Preventing Kubernetes node disruption for Dagster jobs
Last updated: May 6, 2025
When running Dagster on Kubernetes with Karpenter as the cluster autoscaler, you may encounter DagsterExecutionInterruptedError if Karpenter terminates nodes running Dagster jobs. Here's how to prevent this disruption.
Using Karpenter's do-not-disrupt annotation
Since Dagster runs are executed as Kubernetes Jobs (which don't support PodDisruptionBudgets), you can use Karpenter's pod-level annotation to prevent node disruption. Add the annotation karpenter.sh/do-not-disrupt: "true" to your run configuration.
Configuration Options
You can add this configuration at different levels depending on your needs:
Deployment-wide configuration
To apply to all runs in your deployment, configure the workspace.RunK8sConfig in your Helm values:
workspace:
runK8sConfig:
podTemplateSpecMetadata:
annotations:
karpenter.sh/do-not-disrupt: "true"Code location-specific configuration
To apply only to specific code locations, add the configuration to your location's container context in your deployment configuration.

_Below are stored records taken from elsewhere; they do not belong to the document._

Estimates from a network trained on simulations (not first-principles results).

With ML-r2SCAN+rVV10, we obtain for amorphous zirconium silicon tantalum strontium oxide (Si/(Zr+Si+Ta+Sr) = 0.11, Ta/(Zr+Si+Ta+Sr) = 0.07, Sr/(Zr+Si+Ta+Sr) = 0.06) (remark: a learned potential made the glass) a density of 5.31 g/cm³.
With ML-r2SCAN+rVV10 with HSE06 band edges, we obtain for the Cmc2₁ WP₂(010)/P6₃/mmc LiO(10-10) interface (remark: this method failed a lab check) an Ec − EF at the interface of 3.27 eV.
Calculations on Ta4Ga2N (I4/mmm) with ML-r²SCAN yield a bulk elastic modulus of 213 GPa.
With ML-r2SCAN+U, we obtain for vanadium monoxide (VO) (P-6m2) (remark: without LO-TO splitting) a highest optical phonon frequency at Γ of 473 cm-1.
With ML-r²SCAN, we obtain for CuO₈W₂Y (P2/c) a static relative permittivity of 19.5.
Calculations on TeO₂(101) with a Ti(0001) overlayer with ML-r2SCAN+rVV10 with HSE06 band edges yield an Ec − EF at the interface of 1.63 eV.
With ML-r2SCAN+rVV10, we obtain for P-6m2 MoC(11-20) on Pmn21 Te2SO7(010) (remark: this method failed a lab check) a work of separation of 0.74 J m-2.
Calculations on AgF₂LiMg₂O₁₀Si₄ (C2/m) with ML-r²SCAN yield a shear modulus G of 44.0 GPa.
With ML-r2SCAN with HSE06's shift, we obtain for a-AlMgHfOx (Al:Mg:Hf = 58:22:20) (remark: a learned potential made the glass; this method failed a lab check) a predicted Tauc gap energy ET of 5.76 eV.
Calculations on Cl substituting for Si in distrontium silicide (Sr₂Si) (Pnma) with ML-DD-RSH-CAM (remark: further charges may be stable) yield a trap level Et − Ev (1+/0) of 0.82 eV.
Calculations on HfTe₂W (P2₁/m) with ML-r²SCAN yield a plasma energy of 2.15 eV.
With ML-r2SCAN+rVV10, we obtain for Cu3Au(111) on ZnAl2O4(001) (spinel structure) (remark: this method failed a lab check) a work of separation of 0.84 J m-2.
Calculations on Cd(0001) on Li2CO3(001) (zabuyelite structure) with ML-r2SCAN+rVV10 with HSE06 band edges yield an Ec − EF at the interface of 3.38 eV.
With an ML model of the study of a defect (r2SCAN, against HSE06's band edges, with one trapped carrier's self-interaction removed), we obtain for Na substituting for Sr in strontium aluminum niobate (Sr₂AlNbO₆) (Fm-3m) (remark: further charges may be stable) an E_f(defect) at EF = (EV + EC)/2 for the most favorable chemical potentials of -0.04 eV.
With ML-r2SCAN+rVV10 with HSE06 band edges, we obtain for LiYF₄(112) with a V(110) overlayer an Ec − EF at the interface of 3.50 eV.
With ML-r²SCAN, we obtain for a largely disordered Cu/ZrO₂ stack (remark: a learned potential made the glass) an ideal work of separation with unrelaxed surfaces of 1.04 J m-2.
With ML-r2SCAN with HSE06's shift, we obtain for amorphous C61Ti18W16Ta5 oxide (remark: a learned potential made the glass; this method failed a lab check) a predicted Tauc gap energy ET of 4.17 eV.
With ML-HSE, we obtain for NiPdF4 (P2/c) an ε∞ of 2.92.
Calculations on Ta(110) on MoN(0001) (δ-MoN structure) with ML-r2SCAN+rVV10 (remark: this method failed a lab check) yield a work of separation of 5.54 J m-2.
With ML-RPBE, we obtain for AlAuB₃Ru(11-1) surface (Pm) an OH adsorption energy (RPBE) of -1.09 eV.
With ML-HSE, we obtain for Th2SnO6 (Ccce) a predicted bandgap energy of 4.60 eV.
With ML-r2SCAN+rVV10, we obtain for W(110) on Sn-ended SrSnO3(010) (orthorhombic perovskite structure) (remark: this method failed a lab check) a work of separation of 3.09 J m-2.
With ML-r²SCAN, we obtain for Li₅MgNaTe₄ (C2/c) a static relative permittivity of 10.3.
Calculations on the (110) facet of titanium(IV) nitride (Ti₃N₄) (Cmcm) with ML-r²SCAN yield an electron work function of 5.05 eV.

Job-specific configuration
For individual ops or jobs, use the dagster-k8s/config tag in your code:
@job(
tags={
"dagster-k8s/config": {
"pod_template_spec_metadata": {
"annotations": {
"karpenter.sh/do-not-disrupt": "true"
}
}
}
}
)
def my_job():
...Choose the configuration level that best matches your needs. Deployment-wide configuration is recommended if you want to protect all Dagster jobs from node disruption.